Comparison of two linear regression models with squared regressors

I need to compare two linear regression models that include the regressors in levels and in squares:

$Y=a_1x^2+b_1x+c_1$ and $Y=a_2x^2+b_2x+c_2$

Specifically, I need to test whether these regression models are significantly different (i.e., whether $a_1=a_2,b_1=b_2,c_1=c_2$).

In the forum, I read that one should build respective interactions.

Yet, I do not exactly understand what is meant by including “interactions.”

What would that model look like? What should be compared with what, and what test statistic is best?

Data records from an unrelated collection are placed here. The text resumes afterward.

O 1.43 6.419 8.532
O 7.628 8.67 8.541
O 0.509 0.344 8.644
O 12.034 10.921 8.572
Ga 5.13 0.899 8.89
Ga 12.139 3.194 9.043
O 1.912 10.028 8.959
Ga 2.568 3.461 9.286
O 11.725 7.67 9.354
Ga 3.009 8.57 9.367
Ga 8.052 1.596 9.525
O 11.21 4.665 9.544
O 7.931 6.395 9.585
Ga 3.116 11.348 9.566
O 3.569 2.011 9.704
O 6.426 2.463 9.742
O 4.319 9.956 9.853
O 11.037 0.092 10.225
O 9.297 2.793 10.173
O 5.207 4.737 10.181
In 11.929 9.667 10.249
In 8.979 4.795 10.316
Zn 1.668 6.12 10.483
Ga 11.579 6.202 10.46
O 6.924 10.43 10.509
O 8.288 0.143 10.615
In 8.214 8.366 10.596
O 5.288 0.149 10.669
O 12.53 2.305 10.7
O 9.872 9.771 10.654
In 0.452 0.227 10.757
O 3.136 7.356 10.763
O 1.969 4.181 10.868
Zn 4.934 6.477 10.86
O 2.459 12.251 11.008
Zn 10.558 1.753 11.148
Ga 6.061 3.484 11.231
Zn 9.797 11.667 11.198
O 0.618 8.709 11.331
O 10.013 6.262 11.38
O 6.04 8.031 11.355
Ga 5.28 9.706 11.418
Ga 6.805 12.122 11.358
O 12.717 11.327 11.548
In 3.727 1.171 11.617
O 0.108 6.05 11.593
Ga 0.799 3.229 11.897
O 7.547 4.323 11.893
O 1.74 1.648 12.345
O 4.921 2.837 12.512
In 1.393 10.347 12.463
O 8.373 7.814 12.644
O 3.473 9.644 12.609
O 5.587 11.117 12.581
Ga 0.09 7.61 12.784
Zn 3.262 7.703 12.77

A periodic cell (Ga48HIn12O102Zn12, charge -1), relaxed in r2SCAN:
175
Lattice="12.8658 0 0 0 12.8658 0 0 0 12.8658" pbc="T T T"
O 4.66 6.392 0.104
O 10.307 1.519 0.165
Ga 9.734 6.731 0.323
O 12.506 3.567 0.381
O 7.416 1.92 0.485
Zn 8.059 10.004 0.548
In 6.603 7.137 0.607
Ga 8.746 0.631 0.685
Ga 8.001 3.869 0.744
O 1.666 7.065 0.68
O 4.233 0.513 0.833
Zn 4.671 4.556 0.803
O 11.501 7.061 0.802
Ga 4.119 11.332 0.764
O 9.663 4.825 0.895
O 0.034 9.473 0.857
O 2.262 11.681 1.141
Zn 12.113 5.266 1.16
Ga 5.72 1.588 1.304
Ga 11.559 2.267 1.327
O 6.69 5.167 1.44
O 6.519 9.059 1.384
In 2.072 0.941 1.498
O 12.824 1.019 1.861
O 3.076 4.557 1.936
O 9.322 10.039 2.016
Ga 1.933 5.965 2.123
O 9.061 7.009 2.138
O 5.322 3.083 2.307
O 9.265 0.352 2.462
O 4.423 10.739 2.544
O 8.145 3.37 2.645
Ga 12.505 9.608 2.605
O 11.778 11.364 2.675
O 6.396 0.541 2.752
O 0.34 5.356 2.761
Ga 9.937 11.551 2.798
O 10.974 3.076 2.861
In 9.495 5.029 3.048
Ga 9.574 8.487 3.021
Ga 5.707 9.446 2.959
O 2.42 2.149 3.142
Zn 2.552 10.897 3.064
O 2.861 7.214 3.162
Ga 3.769 3.427 3.332
Ga 6.518 4.3 3.309
Ga 12.822 12.73 3.298
O 1.227 9.644 3.492
O 5.677 7.739 3.705
O 11.243 8.813 3.691
O 1.729 12.577 3.685
In 8.08 1.573 3.857
O 4.835 4.865 4.063
Ga 4.291 6.568 4.124
Ga 5.732 12.36 4.109
O 7.63 5.559 4.193
O 6.516 10.675 4.154
O 8.334 8.648 4.411
Ga 11.31 2.264 4.47
Ga 1.973 8.241 4.495
Ga 2.82 0.996 4.619
O 10.63 5.707 4.581
O 9.489 11.403 4.596
O 11.801 0.451 4.691
O 4.263 2.189 4.777
In 12.754 5.414 4.83
O 0.361 7.467 4.831
Ga 7.247 7.223 4.93
O 6.92 3.129 4.95
O 4.067 12.363 4.976
Ga 8.054 10.323 5.117
O 9.655 2.059 5.227
O 3.289 9.383 5.211
O 12.512 3.289 5.35
O 6.824 0.45 5.372
Ga 11.945 8.707 5.543
O 3.353 6.907 5.702
Ga 10.963 11.89 5.657
Ga 5.752 2.005 5.818
O 12.191 10.569 5.824
O 1.765 4.821 5.911
Zn 7.732 4.518 6.111
Ga 3.504 11.007 6.131
O 1.93 1.513 6.219
O 6.054 7.543 6.31
Ga 1.126 3.196 6.434
Ga 10.172 6.106 6.385
O 8.375 6.63 6.454
Ga 4.415 8.344 6.513
O 10.502 8.14 6.569
O 1.796 11.538 6.649
O 11.952 5.811 6.871
O 8.056 10.646 6.895
O 9.455 4.337 7.022
Ga 9.772 2.537 7.051
O 0.443 8.608 7.059
O 4.8 10.122 7.077
Zn 7.989 12.687 7.054
Ga 2.748 5.903 7.214
O 10.239 12.488 7.187
O 5.208 2.238 7.52
O 6.417 5.021 7.475
Ga 0.582 10.363 7.499
Ga 1.919 0.297 7.604
O 8.288 1.652 7.663
Zn 9.27 9.148 7.695
Ga 7.09 6.767 7.831
Ga 12.765 7.069 7.893
O 11.28 1.966 7.971
O 3.547 4.44 8.069
O 3.848 7.503 8.081
O 6.389 12.518 8.226
O 0.972 3.225 8.29
O 3.576 12.598 8.277
Ga 5.356 3.935 8.45
In 6.363 10.445 8.448
O 1.459 6.33 8.54
O 7.322 8.562 8.463
Ga 11.522 12.84 8.46
O 12.151 10.918 8.679
O 0.537 0.354 8.768
Ga 5.089 0.881 8.861
O 2.018 10.009 8.92
Ga 12.158 3.128 9.083
Ga 2.556 3.465 9.278
O 11.701 7.538 9.327
Ga 3.094 8.552 9.347
Ga 8.015 1.622 9.47
O 7.939 6.335 9.483
O 11.226 4.606 9.601
O 9.589 9.635 9.583
Ga 3.191 11.326 9.589
O 3.578 2.022 9.694
O 6.447 2.583 9.693
O 4.435 9.934 9.832
In 11.682 9.491 10.132
O 9.313 2.732 10.152
O 5.148 4.761 10.187
In 8.998 4.752 10.22
O 10.982 12.846 10.235
O 8.235 0.1 10.45
Zn 1.679 6.118 10.509
Ga 11.572 6.143 10.518
In 8.075 8.276 10.468
O 6.986 10.404 10.568
Zn 9.535 11.481 10.63
O 5.364 0.241 10.666
O 12.517 2.236 10.732
O 1.91 4.185 10.849
O 3.11 7.395 10.785
Zn 4.883 6.471 10.905
In 0.31 0.018 10.954
Zn 10.563 1.681 11.13
O 2.649 12.155 11.103
Ga 6.062 3.539 11.226
O 0.524 8.955 11.282
O 9.955 6.288 11.354
O 6.027 8.002 11.379
Ga 6.817 12.129 11.372
Ga 5.275 9.708 11.507
In 3.752 1.183 11.624
O 0.117 6.181 11.627
O 7.591 4.348 11.846
O 10.592 10.264 11.831
Ga 0.807 3.167 11.903
O 1.855 1.733 12.441
In 1.316 10.639 12.381
O 4.949 2.87 12.518
O 8.423 8.045 12.594
O 3.542 9.686 12.603
H 11.126 10.526 12.592
O 5.624 11.196 12.589
Ga 0.124 7.8 12.769
Zn 3.267 7.785 12.822
O 8.2 11.901 12.802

(I do not know Stata, unfortunately.)

Please advise.

Both models are based on /using the exact same population.

• Are the two models run on the same population? Is Y the same? Is X? (it would help to use subscripts on Y and X to distinguish them). – Peter Flom Jan 9 '14 at 15:16
• What did you read where? What was the context? – Glen_b Jan 10 '14 at 12:44

1 Answer

As far as I know, model comparison should only be done on the same dataset. For models with different configurations, you can try Akaike information criterion (AIC) or Bayesian information criterion (BIC).

Your 2 models have the same regressors but different coefficients. The easiest thing to do is to check the confidence intervals for overlapping. For example, if CI of $a_1$ overlaps CI of $a_2$ or covers $a_2$ if only one model is fit, then there is no significant difference between them. You can do this for all 3 coefficients.